The most under-implemented RAG behaviour. The starter generates an answer even from empty retrieval; the fixed version refuses. This single change has a large impact on perceived quality.

When to refuse:

  • Retrieval returned nothing. Don't generate.
  • Retrieval returned only low-relevance results. Below a threshold; configurable.
  • The generator itself signals uncertainty. "I'm not sure" responses can be detected and confirmed.

Refusal is the structural defence against hallucination on out-of-distribution questions.
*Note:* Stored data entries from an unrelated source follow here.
First-principles data

Crystal  Symmetry  Case  Method  Remark  Result
InGaAsSb  P3m1  -1% biaxial strain in the (0001) plane  PET-MAD-S 1.6 (machine-learned potential)  -  strain energy Es 1.764 meV per atom; average in-plane stress (tensile positive) -0.999 GPa
α-B  -  +1.5% uniaxial strain along [1-100]  DFT-PBEsol  -  strain energy Es 1.790 meV per atom; σ (uniaxial, tension positive) 6.458 GPa
stishovite (SiO2)  P42/mnm  +2.4% shear strain between [100] and [001]  PET-MAD-S 1.6 (machine-learned potential)  -  strain energy Es 3.529 meV per atom; shear stress σs 6.096 GPa
K2TaNbO6  R3m  -0.75% biaxial strain in the (0001) plane  DFT (LDA)  -  strain energy Es 1.622 meV per atom; average in-plane stress (tensile positive) -2.633 GPa
monoclinic Bi3Se4Br  C2/m  +0.8% uniaxial strain along [010]  DFT-PBEsol  -  strain energy Es 0.333 meV per atom; σ (uniaxial, tension positive) 0.491 GPa
monoclinic SnSi3O8  C2  +1.5% uniaxial strain along [010]  rigid-ion Morse (force field)  -  strain energy Es 0.245 meV per atom; σ (uniaxial, tension positive) 0.385 GPa
rhombohedral Hg2Mg3S4Se  R3m  +1% biaxial strain in the (0001) plane  SevenNet-0 (machine-learned potential)  -  strain energy Es 1.158 meV per atom; average in-plane stress (tensile positive) 0.725 GPa
monoclinic MnWO4  P2/c  +4.5% biaxial strain in the (100) plane  SevenNet-0 (machine-learned potential)  -  strain energy Es 25.53 meV per atom; average in-plane stress (tensile positive) 7.364 GPa
hexagonal WMoO4  P-6m2  +1% uniaxial strain along [1-100], other dimensions held  DFT (LDA)  -  strain energy Es 1.825 meV per atom; σ (uniaxial, tension positive) 5.348 GPa
8H-ZnS  -  +2% uniaxial strain along [0001], other dimensions held  Stillinger-Weber (force field)  -  strain energy Es 2.486 meV per atom; σ (uniaxial, tension positive) 1.962 GPa
Ga6Al2P7As  P3m1  +0.75% biaxial strain in the (0001) plane  GFN1-xTB (tight binding)  -  strain energy Es 1.196 meV per atom; average in-plane stress (tensile positive) 1.124 GPa
HfNi4Sn  F-43m  +2% biaxial strain in the (001) plane, other dimensions held  PET-OMAD-S (machine-learned potential)  -  strain energy Es 11.59 meV per atom; average in-plane stress (tensile positive) 6.690 GPa
monoclinic ZrPtS4  P2/m  -0.8% biaxial strain in the (100) plane  PBE+D3(BJ)  -  strain energy Es 1.207 meV per atom; average in-plane stress (tensile positive) -1.170 GPa
orthorhombic SnSiO4  Cmmm  -3% biaxial strain in the (001) plane, other dimensions held  SevenNet-l3i5 (machine-learned potential)  -  strain energy Es 26.75 meV per atom; average in-plane stress (tensile positive) -14.46 GPa
rhombohedral Cs4HfSnCl12  R-3m  +3% biaxial strain in the (10-10) plane, other dimensions held  DFT-PBEsol  -  strain energy Es 3.226 meV per atom; average in-plane stress (tensile positive) 0.627 GPa
monoclinic Y2GeSnO7  Cm  -1.5% biaxial strain in the (010) plane  optB88-vdW  doubtful: it includes the strain energy of another functional's geometry  strain energy Es 2.925 meV per atom
monoclinic Y6TaNbO14  C2/m  +0.75% biaxial strain in the (010) plane  SevenNet-l3i5+D3(BJ) (machine-learned potential)  -  strain energy Es 1.484 meV per atom; average in-plane stress (tensile positive) 2.355 GPa
orthorhombic AuCuSn2  Imm2  -1% uniaxial strain along [010]  MACE-MPA-0 (machine-learned potential)  -  strain energy Es 0.660 meV per atom; σ (uniaxial, tension positive) -0.991 GPa
B20 FeSi  -  +1% biaxial strain in the (111) plane  CHGNet 0.3.0 (machine-learned potential)  -  strain energy Es 0.809 meV per atom; average in-plane stress (tensile positive) 1.118 GPa
orthorhombic Ag2CuSn  Pmn21  -1.5% biaxial strain in the (001) plane  PET-MAD-S 1.6 (machine-learned potential)  -  strain energy Es 2.228 meV per atom; average in-plane stress (tensile positive) -1.378 GPa
YSc2N3  P-3m1  -4.5% biaxial strain in the (0001) plane  MACE-MPA-0 (machine-learned potential)  -  strain energy Es 72.99 meV per atom; average in-plane stress (tensile positive) -22.12 GPa
orthorhombic Ti5Nb  Pmmm  +1.2% biaxial strain in the (010) plane  DFT-PBE  doubtful  strain energy Es 1.193 meV per atom
wurtzite AlAs  -  +3% biaxial strain in the (0001) plane  DFT (LDA)  -  strain energy Es 19.74 meV per atom; average in-plane stress (tensile positive) 4.552 GPa
tetragonal Fe6CoPt  P4/mmm  +3% biaxial strain in the (001) plane, other dimensions held  EAM (force field)  -  strain energy Es 27.43 meV per atom; average in-plane stress (tensile positive) 11.80 GPa
trigonal InGaN2  P3m1  -2% uniaxial strain along [11-20]  SevenNet-l3i5 (machine-learned potential)  -  strain energy Es 3.060 meV per atom; σ (uniaxial, tension positive) -3.572 GPa
monoclinic TiWNi4  C2/m  +2% biaxial strain in the (010) plane  MACE-MPA-0 (machine-learned potential)  -  strain energy Es 8.462 meV per atom; average in-plane stress (tensile positive) 5.533 GPa
orthorhombic WMo3S8  Pmm2  +2% biaxial strain in the (010) plane, other dimensions held  r2SCAN+D3(BJ)  -  strain energy Es 12.26 meV per atom; average in-plane stress (tensile positive) 5.534 GPa
monoclinic InCrV2O8  C2/m  -1% biaxial strain in the (001) plane  PET-OMat-S (machine-learned potential)  -  strain energy Es 1.509 meV per atom; average in-plane stress (tensile positive) -1.813 GPa
trigonal Mo2S2SeTe  P3m1  +0.5% biaxial strain in the (0001) plane  DFT (LDA)  -  strain energy Es 0.701 meV per atom; average in-plane stress (tensile positive) 1.180 GPa
rhombohedral MgZnO2  R-3m  -4.5% biaxial strain in the (0001) plane  DFT-PBEsol  -  strain energy Es 48.44 meV per atom; average in-plane stress (tensile positive) -19.03 GPa
SnSi2Ge3  P3m1  -2.4% biaxial strain in the (11-20) plane, other dimensions held  DFT-PBE  -  strain energy Es 14.28 meV per atom; average in-plane stress (tensile positive) -3.938 GPa
W4S7Se  P3m1  +3.6% shear strain between [1-100] and [0001]  SevenNet-l3i5+D3(BJ) (machine-learned potential)  -  strain energy Es 0.641 meV per atom; shear stress σs 0.276 GPa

First-principles data

Formula	Space group	System	Theory	Remark	Result	expt.
CdCu2SiSe2Te2	Fmm2, No. 42	-	TM	-	hole mass (harmonic mean over directions) 0.249 m_e	-
SnHfTe4	P-3m1, No. 164	at 4 GPa	BEEF-vdW	-	volume 29.4 Å³/atom	-
ZrTiSnS6	P3m1	-	DFT-LDA	-	hole mass (harmonic mean over directions) 0.797 m_e	-
WNiSe4	P2/c, No. 13	+0.75% uniaxial strain along [100]	GGA-PBEsol	-	density of states within about 0.4 eV of the Fermi level 0.625 states/eV per atom; energy relative to the unstrained cell 0.298 meV/atom; uniaxial stress, positive in tension 0.689 GPa	-
ruthenium monophosphide	Pnma, No. 62	-	SevenNet-0 (machine-learned potential)	-	energy of formation -0.60 eV/atom	-
Ag5ZrMg4	P4/mmm, No. 123	-0.5% biaxial strain in the (110) plane	DFT-LDA	-	density of states within about 0.2 eV of the Fermi level 0.482 states/eV per atom	-
TiNb3C2Ge2	P3m1, No. 156	-	GGA-PBEsol	-	energy of formation -0.70 eV/atom	-
MgRbCsI4	Cmmm, No. 65	-	r²SCAN+rVV10	-	hole mass (harmonic mean over directions) 1.173 m_e	-
NbNa3S2Se2	Cmm2, No. 35	on the lattice of Ag3NbS2Se2	HSE	-	calculated smallest direct gap 3.488 eV	-
bismuth niobate	I41/a, No. 88	-	HSE	-	volume 13.3 Å³/atom	BiNbO4 (P-1): volume 13.55 Å³/atom (diffraction)
Zn3Ga2RuSc3	P-62m, No. 189	-	r²SCAN+SOC	-	energy of formation -0.48 eV/atom	-
Lu2PN2	I4/mmm, No. 139	-	MACE-MPA-0 (machine-learned potential)	-	energy of formation -0.80 eV/atom	-
AlZnCo2Rh2Ti2	P-4m2, No. 115	P-4m2 order with 67% unlike pairs	MS-B86bl	doubtful: it includes the strain energy of another functional's geometry	energy relative to the P-4m2 order with 100% unlike pairs 64.42 meV/atom	-
ZrHf3O8	P-1, No. 2	-	B3LYP	-	calculated band gap 5.24 eV	-
α-tetrathiafulvalene (C6H4S4)	-	+0.5% biaxial strain in the (001) plane	rVV10	-	hole mass (harmonic mean over directions) 2.124 m_e	-
CrNb2Ta3C6	P3m1, No. 156	-	rSCAN	-	density of states within about 0.4 eV of the Fermi level 0.307 states/eV per atom; spin polarisation near the Fermi level -1.92 %; largest spin moment on one atom 2.475 μB	-
C12H8O4S4	C2221, No. 20	+2.4% biaxial strain in the (001) plane	sX-LDA	-	calculated band gap 1.99 eV	-
WMoBa6O12	R-3, No. 148	+2% biaxial strain in the (10-10) plane	r²SCAN	doubtful	mean electron mass 1.67 m_e	-
Cu4Fe2SeS3	Cm, No. 8	on the lattice of Fe2Pd4SeS3	r²SCAN	-	density of states within about 0.2 eV of the Fermi level 0.483 states/eV per atom	-
Ni12Ta2Si7	P-3, No. 147	-	r²SCAN+rVV10	-	volume 11.7 Å³/atom	-
AlRu5Nb2	Pmmm, No. 47	-	GGA-PBEsol	-	volume 14.4 Å³/atom	-
AlInCu2S2Se2	P1, No. 1	at 3 GPa	r²SCAN	-	calculated smallest direct gap 1.092 eV	-
Ga5Ni2Pt2Ru	P4mm, No. 99	at 6 GPa	SevenNet-l3i5 (machine-learned potential)	-	volume 13.4 Å³/atom	-
GaAuS2	I-42d, No. 122	-	TASK	-	onset of strong absorption (10 per μm) 2.675 eV; reflectance at 589 nm 23.10 %; refractive index at 589 nm 2.829; extinction coefficient at 589 nm 0.231; refractive index at 193 nm 2.588; extinction coefficient at 193 nm 1.213	-
CaCoNiGe2	I-4m2	-	PBEsol+SOC	-	density of states within about 0.2 eV of the Fermi level 0.655 states/eV per atom; largest spin moment on one atom 0.542 μB; largest orbital moment on one atom, in size 0.043 μB	-
Ba4Se3	R-3m, No. 166	-	r²SCAN	-	bulk modulus 27 GPa	-
BeNaAs	P63/mmc, No. 194	-	GGA-PBEsol	-	volume 18.5 Å³/atom	volume 18.85 Å³/atom (diffraction)
C20Br14N4	P-1, No. 2	at 3 GPa	r²SCAN+D3(BJ)	-	volume 16.6 Å³/atom	-
ScHfIn4	F-43m	-	LAK	-	reflectance at 589 nm 61.83 %; refractive index at 589 nm 4.171; extinction coefficient at 589 nm 4.120; refractive index at 193 nm 0.690; extinction coefficient at 193 nm 2.567	-
AgPd4	R-3m, No. 166	+1% uniaxial strain along [11-20]	r²SCAN	-	lattice constant c 34.35 Å; density 11.49 g/cm³; mean distance to the nearest neighbour 2.772 Å; shortest distance from Pd to its first shell of neighbours 2.769 Å; longest distance from Pd to its first shell of neighbours 2.840 Å; mean transverse strain -0.366 %	-
B2 MoW	Pm-3m	-	HSE12s	-	volume 15.5 Å³/atom	-
W4Ta3Mo9	Pm-3m	+2.4% biaxial strain in the (110) plane, other dimensions held	GGA-PBEsol	-	density of states within about 0.4 eV of the Fermi level 0.480 states/eV per atom; energy relative to the unstrained cell 32.35 meV/atom; mean in-plane stress, positive in tension 13.38 GPa	-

Models trained to refuse gracefully are paired with retrieval systems trained to surface "no good matches" — together they avoid the worst RAG failure mode.

What this exercise teaches

  • RAG hardening is mostly about handling the unhappy paths.
  • The structural defences (refuse, cite, capture errors) are 30 lines of code that change the system's behaviour qualitatively.
  • A structured result type is the audit surface; without it, every caller reinvents error handling.
  • Citation enforcement is the simplest hallucination defence.

Interview probes

  • "What does your RAG do when retrieval returns no relevant documents?"
  • "How do you enforce that the answer cites its sources?"
  • "What is the difference between keyword and vector retrieval?"
  • "How does reranking improve RAG quality?"
  • "What is the structural defence against a flaky retrieval service?"
  • "Walk through hybrid search vs. pure dense retrieval."

Each has a one-paragraph answer drawn from the hardening choices in this implementation.